Source passage:
# # # #
From 4abcce013c9ee3053badf2abda77190233066676 Mon Sep 17 00:00:00 2001
From: Mitja Felicijan <mitja.felicijan@gmail.com>
Date: Fri, 23 Feb 2024 10:35:22 +0100
Subject: Testing thoughts page

---
 ...digitalocean-spaces-object-storage-with-fuse.md | 332 +++++++++++++++++++++
 1 file changed, 332 insertions(+)
 create mode 100644 _posts/posts/2018-01-16-using-digitalocean-spaces-object-storage-with-fuse.md

(limited to '_posts/posts/2018-01-16-using-digitalocean-spaces-object-storage-with-fuse.md')

diff --git a/_posts/posts/2018-01-16-using-digitalocean-spaces-object-storage-with-fuse.md b/_posts/posts/2018-01-16-using-digitalocean-spaces-object-storage-with-fuse.md
new file mode 100644
index 0000000..d29bd09
--- /dev/null
+++ b/_posts/posts/2018-01-16-using-digitalocean-spaces-object-storage-with-fuse.md
@@ -0,0 +1,332 @@
+---
+title: Using DigitalOcean Spaces Object Storage with FUSE
+permalink: /using-digitalocean-spaces-object-storage-with-fuse.html
+date: 2018-01-16T12:00:00+02:00
+layout: post
+type: post
+draft: false
+---
+
+Couple of months ago [DigitalOcean](https://www.digitalocean.com) introduced new
+product called
+[Spaces](https://blog.digitalocean.com/introducing-spaces-object-storage/) which
+is Object Storage very similar to Amazon's S3. This really peaked my interest,
+because this was something I was missing and even the thought of going over the
+internet for such functionality was in no interest to me. Also in fashion with
+their previous pricing this also is very cheap and pricing page is a no-brainer
+compared to AWS or GCE. [Prices are clearly and precisely defined and
+outlined](https://www.digitalocean.com/pricing/).  You must love them for that
+:)
+
+## Initial requirements
+
+* Is it possible to use them as a mounted drive with FUSE? (tl;dr YES)
+* Will the performance degrade over time and over different sizes of objects?
+  (tl;dr NO&YES)
+* Can storage be mounted on multiple machines at the same time and be writable?
+  (tl;dr YES)
+
+> Let me be clear. This scripts I use are made just for benchmarking and are not
+> intended to be used in real-life situations. Besides that, I am looking into
+> using this approaches but adding caching service in front of it and then
+> dumping everything as an object to storage. This could potentially be some
+> interesting post of itself. But in case you would need real-time data without
+> eventual consistency please take this scripts as they are: not usable in such
+> situations.
+
+## Is it possible to use them as a mounted drive with FUSE?
# # # #
Work required:
Use the patch that adds the DigitalOcean Spaces post to answer these questions.
1. What is the subject line of the patch?
2. How many insertions does it record?
3. Which Amazon product does the post call Spaces very similar to?

Dataset excerpt:
# # # #
0.6829, 0.0107], ["Se", 0.9515, 0.683, 0.1308], ["Mo", 0.1183, 0.1828, 0.0706], ["Se", 0.7849, 0.8492, 0.0106], ["Se", 0.785, 0.8495, 0.1307], ["Mo", 0.2853, 0.5167, 0.0708], ["Se", 0.9515, 0.1826, 0.0107], ["Se", 0.9513, 0.1825, 0.1303], ["Mo", 0.4523, 0.8495, 0.0707], ["Se", 0.1191, 0.5167, 0.0108], ["Se", 0.1185, 0.516, 0.1309], ["Mo", 0.4517, 0.3489, 0.0706], ["Se", 0.1182, 0.0163, 0.0107], ["Se", 0.1182, 0.0166, 0.1308], ["Mo", 0.6183, 0.683, 0.0707], ["Se", 0.2852, 0.3498, 0.0108], ["Se", 0.2851, 0.3495, 0.1304], ["Mo", 0.7845, 0.0158, 0.0705], ["Se", 0.4519, 0.6829, 0.0107], ["Se", 0.4519, 0.6831, 0.1309], ["Mo", 0.618, 0.1822, 0.0708], ["Se", 0.2848, 0.8495, 0.011], ["Se", 0.2842, 0.8491, 0.1298], ["Mo", 0.7852, 0.5164, 0.0707], ["Se", 0.4518, 0.1826, 0.0107], ["Se", 0.4516, 0.1828, 0.1309], ["Mo", 0.9517, 0.8497, 0.0707], ["Se", 0.6184, 0.5162, 0.0108], ["Se", 0.618, 0.5156, 0.1302], ["Mo", 0.9521, 0.3498, 0.0706], ["Se", 0.6182, 0.0161, 0.0106], ["Se", 0.6185, 0.0159, 0.1308], ["O", 0.8055, 0.4566, 0.6356], ["O", 0.13, 0.2458, 0.3794], ["B", 0.6476, 0.5511, 0.7289], ["B", 0.9874, 0.0235, 0.7957], ["O", 0.4621, 0.8048, 0.6225], ["B", 0.6261, 0.5343, 0.252], ["O", 0.5204, 0.5547, 0.2414], ["O", 0.6693, 0.8738, 0.8782], ["O", 0.5533, 0.9978, 0.7129], ["O", 0.4113, 0.9486, 0.5776], ["Ta", 0.2, 0.3212, 0.441], ["B", 0.2673, 0.0426, 0.6948], ["Ta", 0.7352, 0.0178, 0.8341], ["O", 0.2096, 0.3716, 0.7296], ["B", 0.3305, 0.8091, 0.2785], ["Ta", 0.7256, 0.3434, 0.6879], ["O", 0.438, 0.7054, 0.7231], ["O", 0.6278, 0.6296, 0.6955], ["O", 0.7866, 0.1729, 0.8731], ["O", 0.3507, 0.9915, 0.6874], ["O", 0.0362, 0.4804, 0.2924], ["O", 0.3258, 0.3224, 0.2552], ["O", 0.084, 0.2449, 0.2574], ["O", 0.1584, 0.2437, 0.6454], ["O", 0.8965, 0.6193, 0.5734], ["B", 0.5403, 0.1457, 0.3377], ["O", 0.6278, 0.7003, 0.5982], ["Ta", 0.9934, 0.8465, 0.4524], ["O", 0.5851, 0.0586, 0.3274], ["O", 0.6548, 0.1285, 0.5363], ["O", 0.3776, 0.5199, 0.643], ["O", 0.3953, 0.2899, 0.6041], ["Ta", 0.2988, 0.536, 0.7676], ["B", 0.11, 0.6165, 0.3029], ["B", 0.136, 0.1148, 0.5135], ["O", 0.9162, 0.05, 0.8292], ["O", 0.0612, 0.7377, 0.4909], ["O", 0.5414, 0.9491, 0.4463], ["B", 0.2124, 0.3392, 0.2525], ["O", 0.2089, 0.6958, 0.2715], ["O", 0.1751, 0.6013, 0.7459], ["O", 0.906, 0.9132, 0.4086], ["O", 0.943, 0.094, 0.7069], ["Ta", 0.1471, 0.196, 0.7113], ["O", 0.3261, 0.2541, 0.4389], ["Ta", 0.617, 0.2635, 0.516], ["O", 0.8575, 0.0681, 0.3316], ["O", 0.7527, 0.6409, 0.2449], ["O", 0.7813, 0.2021, 0.6736], ["O", 0.7862, 0.3632, 0.4775], ["O", 0.1951, 0.4459, 0.8218], ["O", 0.0921, 0.1847, 0.4849], ["O", 0.397, 0.7002, 0.8129], ["Ta", 0.2905, 0.3733, 0.6003], ["B", 0.0431, 0.8226, 0.7019], ["O", 0.0896, 0.9829, 0.5033], ["B", 0.2901, 0.9372, 0.5886], ["O", 0.7653, 0.9128, 0.5081], ["B", 0.3997, 0.8714, 0.452], ["B", 0.8811, 0.3054, 0.8659], ["O", 0.8418, 0.2411, 0.3735], ["O", 0.5593, 0.9826, 0.8151], ["B", 0.3888, 0.4609, 0.2462], ["B", 0.4582, 0.8596, 0.5797], ["O", 0.3904, 0.512, 0.5472], ["B", 0.8501, 0.1876, 0.3319], ["O", 0.2737, 0.044, 0.5954], ["O", 0.221, 0.6064, 0.5386], ["O", 0.8226, 0.7511, 0.4837], ["O", 0.2776, 0.4798, 0.2435], ["O", 0.6244, 0.2767, 0.327], ["B", 0.6788, 0.3741, 0.2935], ["O", 0.3882, 0.9056, 0.2437], ["B", 0.9031, 0.3924, 0.29], ["B", 0.1796, 0.721, 0.741], ["O", 0.8095, 0.1471, 0.4601], ["Ta", 0.4574, 0.8408, 0.7693], ["O", 0.8267, 0.8994, 0.2776], ["O", 0.0839, 0.0017, 0.3152], ["O", 0.3321, 0.9433, 0.4498], ["B", 0.3385, 0.1737, 0.5724], ["O", 0.1285, 0.9575, 0.6934], ["O", 0.641, 0.4336, 0.7174], ["Ta", 0.4079, 0.6388, 0.5023], ["O", 0.0789, 0.7325, 0.718], ["O", 0.157, 0.0102, 0.4105], ["O", 0.5551, 0.1913, 0.6789], ["O", 0.7087, 0.8779, 0.6809], ["O", 0.9647, 0.3844, 0.9016], ["O", 0.9468, 0.5026, 0.3978], ["O", 0.0638, 0.3809, 0.4514], ["O", 0.4409, 0.1894, 0.5379], ["O", 0.9986, 0.4712, 0.5552], ["Ta", 0.5375, 0.6986, 0.6483], ["O", 0.8404, 0.3812, 0.742], ["B", 0.12, 0.4747, 0.5538], ["O", 0.0852, 0.6736, 0.3413], ["O", 0.6925, 0.4079, 0.5609], ["B", 0.7244, 0.7826, 0.4931], ["Ta", 0.7657, 0.0593, 0.7094], ["O", 0.7023, 0.9117, 0.7677], ["B", 0.0042, 0.6313, 0.3817], ["O", 0.2307, 0.1921, 0.5472], ["B", 0.5382, 0.9243, 0.3202], ["O", 0.3023, 0.171, 0.7066], ["O", 0.5903, 0.6981, 0.4835], ["O", 0.7176, 0.6337, 0.7679], ["O", 0.1373, 0.3731, 0.5675], ["B", 0.768, 0.9491, 0.3058], ["O", 0.4214, 0.1089, 0.3612], ["O", 0.1792, 0.8066, 0.5908], ["O", 0.6315, 0.8859, 0.3119], ["O", 0.9823, 0.7241, 0.4037], ["O", 0.5063, 0.8349, 0.537], ["B", 0.4875, 0.0594, 0.6926], ["O", 0.9092, 0.7812, 0.6937], ["Ta", 0.6748, 0.0083, 0.4937], ["B", 0.7978, 0.4959, 0.5888], ["O", 0.8948, 0.3654, 0.8219], ["Ta", 0.3621, 0.1109, 0.4238], ["O", 0.8625, 0.2556, 0.2895], ["O", 0.3432, 0.7398, 0.4596], ["O", 0.7979, 0.1677, 0.772], ["O", 0.4046, 0.8288, 0.3197], ["O", 0.3318, 0.5026, 0.4524], ["O", 0.1057, 0.1174, 0.7767], ["Ta", 0.7845, 0.8007, 0.733], ["O", 0.9245, 0.8925, 0.7782], ["B", 0.8456, 0.3053, 0.7787], ["O", 0.5995, 0.4144, 0.2715], ["Ta", 0.0689, 0.6667, 0.5484], ["O", 0.2905, 0.834, 0.7611], ["O", 0.4459, 0.4993, 0.7761], ["O", 0.8147, 0.4392, 0.2829], ["Ta", 0.0411, 0.0499, 0.3678], ["Ta", 0.8937, 0.3387, 0.4328], ["O", 0.5347, 0.2118, 0.4515], ["H", 0.7698, 0.8094, 0.2649], ["H", 0.3335, 0.8848, 0.215], ["H", 0.0183, 0.2746, 0.2586], ["H", 0.8216, 0.6191, 0.2535], ["H", 0.957, 0.3353, 0.9307], ["H", 0.513, 0.541, 0.801], ["H", 0.5756, 0.8053, 0.8813], ["H", 0.1664, 0.4775, 0.849]]}, "definitions": "The barrier for holes is the channel's valence edge less the insulator's, and that for electrons is the insulator's conduction edge less the channel's. By our own rule, the glass's valence edge passes over one filled level for every 20 anions, which in oxides usually puts it 0.2 to 0.7 eV under the highest, and with nitrogen can put it further. Its conduction edge passes over up to as many empty levels that are spread over fewer than ten atoms.", "run_times": ["r²SCAN and HSE06 on the channel in our DFT code, 2 runs (3 to 12 atoms): 10 to 58 s each on 16 vCPUs (AMD EPYC).", "melt, quench and vibrations of the glass with PET-MAD, 6 runs (116 atoms): 1,143 to 2,749 s each on 4 vCPUs (AMD EPYC, Intel Xeon).", "r²SCAN relaxation of the glass in our DFT code, 6 runs (116 atoms): 215 to 746 s each on 16 vCPUs (AMD EPYC, Intel Xeon).", "levels of the glass in our DFT code, once with HSE06 and twice with dielectric-dependent PBE0, 6 runs (116 atoms): 225 to 488 s each on 16 vCPUs (AMD EPYC, Intel Xeon).", "melt and quench of the film with PET-MAD, 16 runs (145 atoms): 2,550 to 3,404 s each on 4 vCPUs (AMD EPYC).", "relaxation of the sheet on the film with PET-MAD and D3, 16 runs (181 atoms): 403 to 692 s each on 4 vCPUs (AMD EPYC).", "r²SCAN+rVV10 relaxation of the stack in our DFT code, 16 runs (181 atoms): 81 to 337 s each on 16 vCPUs (AMD EPYC, Intel Xeon)."]}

["C", 0.1667, 0.1667, 0.4688], ["C", 0.3333, 0.5, 0.4688], ["C", 0.5, 0.8333, 0.4688], ["C", 0.5, 0.3333, 0.4688], ["C", 0.6667, 0.6667, 0.4688], ["C", 0.8333, 0.0, 0.4688], ["C", 0.6667, 0.1667, 0.4688], ["C", 0.8333, 0.5, 0.4688], ["C", 0.0, 0.8333, 0.4688], ["C", 0.0, 0.3333, 0.4688], ["Si", 0.1667, 0.6667, 0.4281], ["Si", 0.3333, 0.0, 0.4281], ["Si", 0.1667, 0.1667, 0.4281], ["Si", 0.3333, 0.5, 0.4281], ["Si", 0.5, 0.8333, 0.4281], ["Si", 0.5, 0.3333, 0.4281], ["Si", 0.6667, 0.6667, 0.4281], ["Si", 0.8333, 0.0, 0.4281], ["Si", 0.6667, 0.1667, 0.4281], ["Si", 0.8333, 0.5, 0.4281], ["Si", 0.0, 0.8333, 0.4281], ["Si", 0.0, 0.3333, 0.4281], ["C", 1.0, 0.5, 0.4146], ["C", 0.1667, 0.8333, 0.4146], ["C", 0.0, 0.0, 0.4146], ["C", 0.1667, 0.3333, 0.4146], ["C", 0.3333, 0.6667, 0.4146], ["C", 0.3333, 0.1667, 0.4146], ["C", 0.5, 0.5, 0.4146], ["C", 0.6667, 0.8333, 0.4146], ["C", 0.5, 1.0, 0.4146], ["C", 0.6667, 0.3333, 0.4146], ["C", 0.8333, 0.6667, 0.4146], ["C", 0.8333, 0.1667, 0.4146], ["Si", 1.0, 0.5, 0.3738], ["Si", 0.1667, 0.8333, 0.3738], ["Si", 0.0, 0.0, 0.3738], ["Si", 0.1667, 0.3333, 0.3738], ["Si", 0.3333, 0.6667, 0.3738], ["Si", 0.3333, 0.1667, 0.3738], ["Si", 0.5, 0.5, 0.3738], ["Si", 0.6667, 0.8333, 0.3738], ["Si", 0.5, 1.0, 0.3738], ["Si", 0.6667, 0.3333, 0.3738], ["Si", 0.8333, 0.6667, 0.3738], ["Si", 0.8333, 0.1667, 0.3738], ["C", 0.1667, 0.6667, 0.3602], ["C", 0.3333, 0.0, 0.3602], ["C", 0.1667, 0.1667, 0.3602], ["C", 0.3333, 0.5, 0.3602], ["C", 0.5, 0.8333, 0.3602], ["C", 0.5, 0.3333, 0.3602], ["C", 0.6667, 0.6667, 0.3602], ["C", 0.8333, 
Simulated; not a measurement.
{"formula": "Sr2PdIn7", "space_group": "P-4m2", "property": "optical response and colour of a metal", "method": {"name": "r²SCAN", "program": "dft", "known_error": "In our tests on 21 metals, its reflectance near 633 nm missed the measured one by 4 percentage points in the median, but by 19 to 28 in copper, TiN and AuAl₂, and in an earlier test by 38 in VN."}, "notes": ["The spectrum is that of independent particles, without local fields or spin–orbit coupling. The free electrons' damping isn't calculated, but taken as 0.1 eV. The transitions between bands are smeared by 0.1 eV, and their lifetimes, which would smooth peaks and dips, are left out.", "A reflectance is a flat surface's at normal incidence, and the colour is that of its mirror reflection in daylight. They and ε are means over polarisations. The film is free-standing and has that mean ε, and the sunlight is AM1.5G. The sphere is far smaller than the wavelength, and a value for a range is a mean over photon energy.", "The lowest plasmon is taken as the first energy at which ε₁ rises through zero with an ε₂ under 2, or under 5 if that zero is sharp. The strongest peak of energy loss can lie far higher. Over 8 eV ε₁ often grazes zero, so the plasmon can be many eV wide, and another zero could have counted. Its energy hasn't been tested against measurement."], "values": {"unscreened_plasma_energy_of_free_electrons_eV": 4.41, "least_unscreened_plasma_energy_over_polarisations_eV": 3.28, "polarisation_of_plasmon_and_onset": "across c", "lowest_plasmon_eV": 10.89, "interband_onset_eV": null, "reflectance_percent": {"450 nm": 62, "550 nm": 61, "633 nm": 61, "650 nm": 60}, "permittivity_at_633_nm": {"ε1": -4.4, "ε2": 26}, "interband_ε2": {"0.5 eV": 54, "0.75 eV": 35, "1 eV": 22, "1.25 eV": 19, "1.5 eV": 32, "2 eV": 25, "3 eV": 12, "5 eV": 4.4}, "plasmonic_quality_−ε1/ε2_at_633_nm": 0.17, "colour_CIELAB": {"L*": 82, "a*": 0, "b*": -1, "C*": 1}, "sunlight_absorbed_by_an_opaque_piece_percent": 38, "daylight_through_a_10_nm_film_percent": 19, "width_of_hyperbolic_range_eV": 0.0, "absorption_of_a_small_sphere_in_water_um2_per_um3": {"400 to 700 nm": 15, "700 to 1350 nm": 5.3}, "mean_interband_ε2_from_800_to_2500_nm": 29}, "structure": {"cell": {"a": 4.741, "c": 12.175}, "sites": [["Sr", "2g", 0, 0.5, 0.2323], ["Pd", "1a", 0, 0, 0], ["In", "1b", 0.5, 0.5, 0], ["In", "1c", 0.5, 0.5, 0.5], ["In", "1d", 0, 0, 0.5], ["In", "2g", 0, 0.5, 0.6454], ["In", "2g", 0, 0.5, 0.8769]], "relaxed_in": "r²SCAN", "starting_structure": "a calculated one from the Alexandria database"}, "ground_state": {"method": "r²SCAN", "program": "dft", "energy_above_hull_meV_per_atom": 71, "magnetic_order": "none"}, "notes_on_the_results": {"notes": ["The free electrons' plasma energy is 4.41 eV (4.9 across c and 3.3 along c). The plasmon is given for light polarised across c, where the crystal conducts best. That polarisation's ε₁ first rises through zero at 1.20 eV, but with an ε₂ of 18 that is too damped to count as a plasmon. The lowest zero that is sharp, or has little loss, is the plasmon at 10.89 eV.", "Up to 8 eV, the mean ε₂ of the transitions between bands has a local peak of 31 at 1.6 eV. For light polarised across c, the ε₂ of the transitions between bands is already over 1 at 0.3 eV, the lowest energy that is looked at, so no onset is given. A clear window, in which it stays under 1 just above the plasmon, is looked for only where the plasmon lies under 5 eV.", "At 633 nm, depending on the polarisation, it reflects 63% across c and 57% along c, a contrast of 5 points by the unrounded values.", "The absorption of a small sphere of it in water has no strong, clear peak between 0.5 and 5 eV, but rises to 115 μm² per μm³ by 5 eV. The sphere's plasmon needs ε₁ near −3.5 and a small ε₂.", "From 1.21 eV to 1.30 eV, ε₁ is negative for one polarisation and positive for another, and that is the widest of several such stretches. But to count as hyperbolic it has to be larger in size than ε₂ in both, and no such range is 0.05 eV wide. Within that stretch it comes nearest at 1.24 eV, where ε is 2.8 + 17i across c and −3.9 + 25i along c."]}, "run_times": {"this_property": ["r²SCAN single point with independent-particle optics (10 atoms, 256 k-points, 128-point k-mesh for the optics, 156 bands, k·p interpolation between the k-points): 2.1 min on 4 vCPUs (AMD EPYC)."]}}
# # # #
Exercise answer:
1. Testing thoughts page
2. 332
3. S3